To evaluate the performance of the developed classification models, a prediction was performed using 60 unknown samples in the prediction sample set which had not been used in the model training: 16 dry processing samples, 17 wet processing samples, 17 semi-dry processing samples, and 10 adulterated samples. The superiority of the PCA-LDA model was observed in the prediction result. As demonstrated in

Table 3. Confusion matrix for classification results using different classifiers in prediction set.

Classifiers		Samples	Actual				Accuracy Rate
			DRY	WET	SMD	ADT
PLS-DA	Predicted	DRY	10	4	3	1	56.7%
		WET	6	8	0	0
		SMD	0	5	9	2
		ADT	0	0	5	7
SVMC	Predicted	DRY	16	0	0	0	85.0%
		WET	0	15	5	0
		SMD	0	2	12	2
		ADT	0	0	0	8
LDA	Predicted	DRY	16	0	0	0	80.0%
		WET	0	12	5	1
		SMD	0	5	12	1
		ADT	0	0	0	8
PCA-LDA	Predicted	DRY	16	0	0	0	91.7%
		WET	0	17	4	0
		SMD	0	0	13	1
		ADT	0	0	0	9

, PCA-LDA resulted in the highest accuracy rate of 91.7%. In PCA-LDA, all prediction samples of dry and wet processing were properly classified into their respective classes. For semi-dry samples, four samples were misclassified as wet class. For adulterated samples, only one sample was misclassified as a semi-dry class.

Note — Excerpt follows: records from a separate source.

Calculated properties

[DD-RSH-CAM with spin-orbit coupling] Sr2ScGaO5 (strontium scandium gallium oxide) in Ima2: theoretical band gap = 6.0 eV
[HSE] Ge2 S6 Si1 in C2/c: theoretical band gap = 2.9 eV
[HSE06 with spin-orbit coupling] silicon monoselenide in Cmc21: theoretical band gap = 1.0 eV
[HSE] AcSb in Fm-3m: theoretical band gap = 0.1 eV
[HSE] alpha-strontium germanate: theoretical band gap = 5.3 eV [experimental value: band gap 5.2 eV (optical transmission)]
[HSE] Bi2WO6 in C2/m: theoretical band gap = 3.3 eV
[HSE] RbBSe3 in P21/c: theoretical band gap = 2.5 eV
[HSE] Ba3Sc2O6 (barium scandium oxide) in I4/mmm: theoretical band gap = 3.4 eV
[r²SCAN] intermetallic BaCaPb in Pnma: theoretical band gap = 0.5 eV
[an optimally tuned hybrid with spin-orbit coupling] Bi2Mg4O9 in P-3c1: theoretical band gap = 3.5 eV
[HSE] MgMnGa4Se8 (magnesium manganese gallium selenide) in P-4: theoretical band gap = 2.8 eV
[HSE] Ba2ZnAs2 (barium zinc arsenide) in Ibam: theoretical band gap = 1.2 eV
[HSE] AgCdGaTe3 in C2221: theoretical band gap = 1.2 eV
[r²SCAN] intermetallic PrNiZn in P-62m (remark: 4f levels left out): theoretical band gap = 0.0 eV
[HSE] Ba3In2O6 (barium indium oxide) in I4/mmm: theoretical band gap = 2.1 eV [experimental value: band gap 2.8 eV (tetragonal, powder)]
[HSE] Ba1 N7 Si4 Y1 in P63mc: theoretical band gap = 4.2 eV [experimental value: optical gap 4.9 eV (for creating an exciton, at an unstated temperature, by diffuse reflectance)]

First-principles data

HSEsol run on alpha-Al2O3, (F_{O} + V_{Al}) complex, in its lowest form at each charge (remark: its two charges lie on unlike sites or axes; not checked against measurements) finished: (2-/1-) thermodynamic transition level above the valence band edge = 1.70 eV, ∂(ε(-1/-2) − E_VBM)/∂P = 4 meV/GPa, d[E_C − ε(-1/-2)]/dP = 45 meV/GPa
r²SCAN+rVV10 run on vanadium on W's site beside C on S's site in free-standing monolayer 2H-WS2 (remark: such values missed their lab check) finished: (0/1+) thermodynamic transition level above the valence band edge = -0.17 eV, (0/1+) thermodynamic transition level below the conduction band edge = 2.15 eV, ε(+1/0) vs. vacuum = -6.12 eV, (1-/0) thermodynamic transition level above the valence band edge = 0.79 eV, (1-/0) thermodynamic transition level below the conduction band edge = 1.18 eV, ε(0/-1) vs. vacuum = -5.16 eV
r²SCAN with HSE06 band edges run on alpha-GaN, Pd_{i} defect (remark: a lower state may be missing; less sure for a partly filled d or f shell; a charge may not be stable; an unsure finite-size correction; the host's gap may be too narrow) finished: (2+/3+) thermodynamic transition level above the valence band edge = 0.09 eV, (2+/3+) thermodynamic transition level below the conduction band edge = 3.13 eV
DFT (r2SCAN) run on ordered Hf0.5Zr0.5O2 [Pc, No. 7], (Al_{Hf} + V_{O}) complex, an ordered alloy, in its lowest form at each charge (remark: its two charges lie on unlike sites or axes; not checked against measurements) finished: (0/1+) thermodynamic transition level above the valence band edge = 3.23 eV, ∂(ε(+1/0) − E_VBM)/∂P = -43 meV/GPa, d[E_C − ε(+1/0)]/dP = 56 meV/GPa
DFT (r2SCAN) run on Si-I, (Ge_{Si} + N_{Si}) complex, in its lowest form at each charge finished: (0/1+) thermodynamic transition level above the valence band edge = 0.03 eV, ∂(ε(+1/0) − E_VBM)/∂P = 25 meV/GPa, d[E_C − ε(+1/0)]/dP = -43 meV/GPa
DD-RSH-CAM run on ZnInGaO4 [R3m, No. 160], Sb_{Ga} defect (remark: the host's gap may be too wide) finished: (0/2+) thermodynamic transition level above the valence band edge = 3.95 eV, (0/2+) thermodynamic transition level below the conduction band edge = 0.52 eV
DD-RSH-CAM + a hydrogenic model with r²SCAN's band mass run on zinc-blende InP [F-43m, No. 216], Be_{In} defect (remark: this method missed its lab check) finished: (1-/0) thermodynamic transition level above the valence band edge = 0.04 eV, (1-/0) thermodynamic transition level below the conduction band edge = 1.41 eV [experiment: InP (F-43m): defect level above the valence band 41 meV (for Be, acceptor, cation site, photoluminescence), defect level above the valence band 41 meV, or 0.041 eV (for Be, acceptor)]
DFT (r2SCAN) run on 4H-SiC, Be_{C} defect, in its lowest form at each charge (remark: the same atoms are lower as another defect; not checked against measurements) finished: (2-/1-) thermodynamic transition level above the valence band edge = 1.97 eV, ∂(ε(-1/-2) − E_VBM)/∂P = 6 meV/GPa, d[E_C − ε(-1/-2)]/dP = -4 meV/GPa [experiment: SiC (6H, P63mc): defect level above the valence band 0.6 eV (for Be, acceptor, second level, thermal ionisation)]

In previous works, several reports also reported the effective improvement of classification results using PCA-LDA. Dankowska et al. [40] used synchronous fluorescence and UV-Vis spectra combining with PCA-LDA to discriminate between arabica and robusta coffee with various mixtures. Khuwijitjaru et al. [41] reported the highest classification accuracy of 97.5% using PCA-LDA with smoothing pre-treatment of NIR spectral data for the discrimination of green robusta coffee. Diniz et al. [39] used several classification methods for tea classification with different geographical and varieties. It was reported that PCA-LDA significantly gave acceptable results with 92% and 100% accuracy rate.

4. Conclusions

A classification of Lampung robusta specialty coffee with different cherry processing methods using UV spectroscopy and chemometrics was proposed. It has been demonstrated that the spectral data of dry, wet, semi-dry and adulterated coffee were overlapped. A full spectrum-based classification using PLS-DA with highly-correlated variables resulted in low-classification accuracy. Using fewer uncorrelated variables based on PCA-LDA resulted in the best classification accuracy of 93.33% in the calibration and 91.7% in the prediction. In terms of the number of variables, it can be concluded that the LDA and PCA-LDA models with fewer variables tend to produce a more robust classification model. In terms of the delta accuracy between training and prediction (delta accuracy = accuracy in training−accuracy in prediction), the LDA and PCA-LDA models also resulted in a smaller delta accuracy of 1% and 1.63% compared to the SVMC and PLS-DA models. The proposed analytical method based on UV spectroscopy provides a simpler method with water extraction (chemical free) and a more affordable device for authentication of Lampung robusta specialty coffee according to differences in the cherry processing methods.